A 'livelihood' comprises the capabilities, assets (including both material and social resources) and activities required for a means of living. A livelihood is sustainable when it can cope with and recover from stresses and shocks and maintains or enhances its capabilities and assets both now and in the future, while not undermining the natural resource base.8
During the 1990s, a significant number of the lessons described in this chapter about poverty responses were acknowledged and consolidated into policy-making through the development of a comprehensive approach to poverty reduction, referred to as the sustainable livelihoods (SL) approach.9 In essence, the SL approach aims to provide a cohesive methodology for poverty reduction that focuses on the livelihoods and vulnerability of the poor. It builds on and resembles, but simultaneously challenges, many previous development approaches. At its core is the understanding that people must be placed at the centre of any development initiative.10
The SL approach includes and promotes the development of PPPs in service delivery.
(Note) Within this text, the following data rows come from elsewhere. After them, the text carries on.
# Properties predicted by machine learning for known or invented materials

Calculations on the ScGe/GaSb(001) interface with ML-r2SCAN with HSE06 band edges (remark: this method failed a lab check) yield a φBn of 0.22 eV.
With ML-r2SCAN with HSE06 band edges, we obtain for the Mg2La/Ge(001) interface (remark: this method failed a lab check) a φBn of 0.30 eV.
Calculations on IrGa on AlGaN2(000-1) with ML-r2SCAN with HSE06 band edges (remark: this method failed a lab check) yield a φBn of 2.14 eV.
Calculations on the LaGe/AlGaN2(0001) interface with ML-r2SCAN with HSE06 band edges (remark: this method failed a lab check) yield a φBn of 0.85 eV.
Calculations on the PtAl2/diamond(001) interface with ML-r2SCAN with HSE06 band edges (remark: this method failed a lab check) yield a φBn of 4.70 eV.
With ML-r2SCAN with HSE06 band edges, we obtain for HfGe2 on 3C-SiC(110) (remark: this method failed a lab check) a φBn of 0.58 eV.
With ML-r2SCAN with HSE06 band edges, we obtain for Pt2Si on β-Ga2O3(010) (remark: this method failed a lab check) a φBn of 0.55 eV.
Calculations on the ZrNi2Si2/ZnO(10-10) interface with ML-r2SCAN with HSE06 band edges (remark: this method failed a lab check) yield a φBn of -0.26 eV.
With ML-r2SCAN with HSE06 band edges, we obtain for the RhBi2/AlGaAs2(110) interface (remark: this method failed a lab check) a φBn of 0.98 eV.
Calculations on the NbSn2/Si(110) interface with ML-r2SCAN with HSE06 band edges (remark: this method failed a lab check) yield a φBn of 0.50 eV.
Calculations on the MoRh3/SiGe(110) interface with ML-r2SCAN with HSE06 band edges (remark: this method failed a lab check) yield a φBn of 0.77 eV.
Calculations on ScNi2 on β-Ga2O3(001) with ML-r2SCAN with HSE06 band edges (remark: this method failed a lab check) yield a φBn of -0.03 eV.
Calculations on the VSi2/GaN(10-10) interface with ML-r2SCAN with HSE06 band edges (remark: this method failed a lab check) yield a φBn of 0.66 eV.
With ML-r2SCAN with HSE06 band edges, we obtain for the ScGa2/β-Ga2O3(100) interface (remark: this method failed a lab check) a φBn of 0.00 eV.
With ML-r2SCAN with HSE06 band edges, we obtain for the TaAl3/SiGe(001) interface (remark: this method failed a lab check) a φBn of 0.55 eV.
With ML-r2SCAN with HSE06 band edges, we obtain for YPd3 on AlN(0001) (remark: this method failed a lab check) a φBn of 2.81 eV.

# Predictions of a model fitted to DFT (not calculations)

tetragonal Y2GeMoSe8 in I-4, #82 was studied in ML-HSE06, where its reflectivity below the band gap equals 0.268. Within ML-r2SCAN+U and HSE06, Mn3Mo4Sn6O24 in P-1 is found to have a reflectivity below the band gap of 0.145. monoclinic K2MgSn2S6 in C2/m, #12 was studied in ML-HSE06, where its reflectivity below the band gap equals 0.139. monoclinic Cs2GeSe4 in C2/m, #12 was studied in ML-r2SCAN and r2SCAN+rVV10, where its reflectivity below the band gap equals 0.125. tetragonal Ba3U2P2O5 in I4/mmm, #139 was studied in ML-HSE06, where its reflectivity below the band gap equals 0.186. Within ML-HSE06, orthorhombic Rb2AgTaS4 in Fddd, #70 is found to have a reflectivity below the band gap of 0.100. monoclinic AlGeO2N in Cc, #9 was studied in ML-HSE06, where its reflectivity below the band gap equals 0.089. Within ML-r2SCAN+U and HSE06, triclinic BaMnO(SbO3) in P-1, #2 is found to have a reflectivity below the band gap of 0.103. cubic InSbO4 in Pn-3, #201 was studied in ML-r2SCAN, where its reflectivity below the band gap equals 0.123. Within ML-r2SCAN and r2SCAN+rVV10, orthorhombic ordered HfSe1.5Te0.5 in Pmn21, #31 is found to have a reflectivity below the band gap of 0.271. orthorhombic Sr2CaIn10As6P6 in I212121, #24 was studied in ML-HSE06, where its reflectivity below the band gap equals 0.269. Within ML-HSE06, hexagonal U3O8 is found to have a reflectivity below the band gap of 0.143. tetragonal CdBeSi2As4 in I-4, #82 was studied in ML-HSE06, where its reflectivity below the band gap equals 0.271. Within ML-r2SCAN, rhombohedral Ca3Al2TeS5 in R3, #146 is found to have a reflectivity below the band gap of 0.135. orthorhombic MnSb2Te4 in Pnma, #62 was studied in ML-r2SCAN and PBEsol+U, where its reflectivity below the band gap equals 0.431. Within ML-HSE06, Ag2SO4 in Fd-3m is found to have a reflectivity below the band gap of 0.083.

It highlights the importance of transforming structures, and specifically emphasises the need for a range of governmental, non-governmental and private actors to work together in the pursuit of poverty reduction. This is based on the lesson that all too frequently, existing (and transforming) structures do not always work to the benefit of the poor,11 and that the processes that frame the livelihoods of the poor systematically restrict them and their opportunities for advancement.12 In close association, the SL framework promotes the transformation of processes, which result in effective structures. This is to be established and sustained by the development of enabling frameworks, incentive systems, regulatory environments, and formal processes that encourage private sector activity; and by considering the informal practices and power relations that frame relationships between the poor and other actors.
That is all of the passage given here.